The guide is being developed using suggestions and recommendations provided by roundtable discussions, most of which took place last week, involving representatives from various county industries.
Two more meetings are scheduled this week, she said, noting the meetings produced a tremendous amount of information that has to be sifted through by a panel of experts and incorporated into the guide.
“I think this work is critical, given how many people have lost their jobs and how many are under threat of losing their businesses, and the health-care system does need an economy to support it, too,” 1st District Supervisor Das Williams said.
“And I think part of people’s mental health and part of people’s economic health has the same underlying need, which is the need for a light at the end of the tunnel, a need for hope,” he said.

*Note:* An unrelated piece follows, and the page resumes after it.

According to rev-vdW-DF2, InBN2 (Pmm2) has an atomic volume of 12.5 Å^3/atom. At the GGA-PBEsol level, TiS (P-6m2) (-2% uniaxial strain along [0001]) shows a mean strain normal to the load axis of 0.610 %. According to AM05, CdCrSSe (R3m) has a net spin moment of 0.00 μB per atom. At the GGA-PBE level, HfSiO4 (F-43m) (+2% biaxial strain in the (001) plane, other dimensions held) shows a total energy per atom referenced to zero strain of 12.09 meV/atom and a mean in-plane stress σ$_∥$ (positive = tensile) of 4.215 GPa. According to GGA-PBE, CaBi$_2$O$_4$ (#63) has a mass per unit volume of 7.747 g/cc, an average nearest-neighbor distance of 2.367 Å, a unit-cell edge length a of 3.413 Å, a unit-cell edge length b of 11.48 Å, a unit-cell parameter c of 11.42 Å and a shortest Bi–X distance (X any atom) of 2.313 Å. According to optB88-vdW, Zr$_2$Si$_3$C$_3$Sn$_2$ (#156) (at a pressure of 4 GPa) has a density of states within about 0.2 eV of the Fermi energy of 0.531 states/eV per atom. According to GGA-PBE, Hf$_2$Rh$_3$Zn$_3$ (#99) has a unit-cell edge length a of 3.977 Å, a unit-cell parameter c of 8.086 Å, a mass per unit volume of 11.19 g/cc, an average nearest-neighbor distance of 2.740 Å, a shortest center-to-vertex distance in the Rh coordination polyhedron of 2.673 Å and a d$_{max}$ from Rh to its first coordination shell of 2.832 Å. At the vdW-DF2 level, Li$_2$ScTa (#25) (uniaxially strained by -0.75% along [100]) shows an atomic volume of 19.6 Å^3/atom. According to r²SCAN, Mg$_2$CdZnTe$_4$ (#156) (ordering with P3m1 symmetry, 10% of pairs unlike) (remark: doubtful: it includes the strain energy of another functional's geometry) has a ΔE relative to the P3m1 ordered structure (20% unlike pairs) of -0.995 meV/atom. At the MACE-MPA-0 (machine-learned potential) level, AlGaB$_2$N$_4$ (#111) shows a wavenumber of the lowest-lying optical phonon at the Brillouin zone centre (negative if imaginary) of 245.9 cm-1. At the r2SCAN+D3(BJ) level, Cu$_2$Ga$_2$Se$_3$Te (#160) (remark: doubtful: it includes the strain energy of another functional's geometry) shows an E$_{form}$ of -0.17 eV per atom. At the GGA-PBE level, Ba$_3$Al$_2$Si$_2$ (#71) (biaxially strained by +3% in the (100) plane) shows a density of states within about 0.2 eV of the Fermi energy of 0.441 states/eV per atom, a total energy per atom referenced to zero strain of 13.60 meV/atom and a mean in-plane stress σ$_∥$ (positive = tensile) of 2.157 GPa. At the r²SCAN level, argutite (germanium dioxide) shows an electron band mass of 0.26 m₀. At the GGA-PBEsol level, WMo$_3$N$_4$ (#186) shows a stiffness matrix element C33 of 800.2 GPa, a stiffness matrix element C44 of 300.7 GPa, a Poisson's ratio (Voigt–Reuss–Hill average) of 0.247, a polycrystalline longitudinal elastic wave velocity v$_l$ of 7.820 km/s, a transverse wave speed c$_T$ in a polycrystalline solid of 4.533 km/s and a Debye characteristic temperature from elastic data of 698.7 K. According to vdW-DF, CdSn$_5$O$_6$ (#8) (remark: doubtful: it includes the strain energy of another functional's geometry) has an E$_{form}$ of -1.22 eV per atom. According to r2SCAN+D3(BJ), NbW$_3$Se$_8$ (#25) (uniaxially strained by -3% along [100]) has a d$_{max}$ from Se to its first coordination shell of 2.592 Å and a mean strain normal to the load axis of 0.550 %. At the rigid-ion Morse (force field) level, MgZnO$_2$ (#166) (uniaxially strained by -2.4% along [1-100]) shows a total energy per atom referenced to zero strain of 4.734 meV/atom and a σ$_{uniaxial}$ (tensile > 0) of -6.823 GPa. According to GGA-PBEsol, BaCaZr$_2$O$_6$ (#6) has an E$_{form}$ of -3.34 eV per atom. According to GGA-PBE, Cu2FeSn (Amm2) (at 4 GPa) has a d$_{max}$ from Cu to its first coordination shell of 2.918 Å and a relative volume change of -3.338 %. At the GGA-PBEsol level, CdZnSe$_2$ (#156) shows a unit-cell edge length a of 4.128 Å, a unit-cell parameter c of 6.839 Å, a mass per unit volume of 5.523 g/cc, an average nearest-neighbor distance of 2.493 Å, a shortest center-to-vertex distance in the Zn coordination polyhedron of 2.440 Å and a d$_{max}$ from Zn to its first coordination shell of 2.495 Å. At the LDA level, Zr$_2$Nb$_4$C$_3$N$_3$ (#156) shows a density of states within about 0.4 eV of the Fermi energy of 0.288 states/eV per atom. According to HSE06@PBE, Pb$_8$Cd$_2$S$_5$Te$_5$ (#8) (uniaxially strained by -1% along [100]) has a theoretical minimum vertical band gap of 1.354 eV. At the r²SCAN level, Ca$_2$BiTaO$_6$ (#123) (remark: doubtful) shows a density of states within about 0.2 eV of the Fermi energy of 0.099 states/eV per atom. At the RPBE level, HfNbC$_2$ (#59) shows a theoretical band gap of 0.00 eV. At the GGA-PBE level, K3TaNb2O9 (Cm) (+3% biaxial strain in the (001) plane) shows an electron band mass of 0.55 m₀. At the HSE06 level, KBaTiBiO$_6$ (#216) (at a pressure of 12 GPa) shows a theoretical minimum vertical band gap of 2.470 eV. At the GGA-PBE level, MgCu4Sn (F-43m) shows an atomic volume of 14.8 Å^3/atom. At the GGA-PBEsol level, Sr$_2$ZrTiO$_6$ (#87) shows a mass per unit volume of 5.360 g/cc, an average nearest-neighbor distance of 2.096 Å, a unit-cell edge length a of 5.610 Å, a unit-cell parameter c of 8.077 Å and an average of the 6 shortest interatomic distances from the Zr site of 2.077 Å. Measurements on ZnSiO3 (C2/c) find a volume of 11.05 Å³/atom (diffraction). According to SevenNet-0 (machine-learned potential), zinc metasilicate (ZnSiO$_3$) (#72) (initially orthorhombic Ibam) has an atomic volume of 14.4 Å^3/atom. According to r²SCAN, LiAgTaNbO$_6$ (#5) (remark: doubtful: it includes the strain energy of another functional's geometry) has an E$_{form}$ of -2.44 eV per atom. At the GGA-PBEsol level, Al$_2$MoO$_6$ (#162) shows a stiffness matrix element C13 of 162.4 GPa, a stiffness matrix element C33 of 412.8 GPa, a stiffness matrix element C44 of 211.0 GPa, a Poisson's ratio (Voigt–Reuss–Hill average) of 0.226, a polycrystalline longitudinal elastic wave velocity v$_l$ of 9.841 km/s and a transverse wave speed c$_T$ in a polycrystalline solid of 5.853 km/s. According to RPBE, Ga$_3$V$_3$As$_8$ (#174) has a density of states within about 0.4 eV of the Fermi energy of 0.467 states/eV per atom, a near-E$_F$ spin polarization of 25.67 % and a highest spin magnetic moment among all atomic sites of 0.388 μB.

“And my hope is that this plan, whether we need it next week or we need it in a couple weeks, can provide people with a little bit of a roadmap and provide people with the hope that they need to keep on trying,” Williams continued.
“Because I do think if people can retain hope in this dark hour, they will, you know, avoid thoughts of suicidiality, they will keep on looking for that other job that might be out there, they will try to save that business, try to stick it out, and that will of course save other people’s jobs and livelihoods if they do retain that hope.
“So I guess the subscript of this project, in my view, should be ‘keep hope alive,’ because that is for so many workers and so many businesses what this is really about.”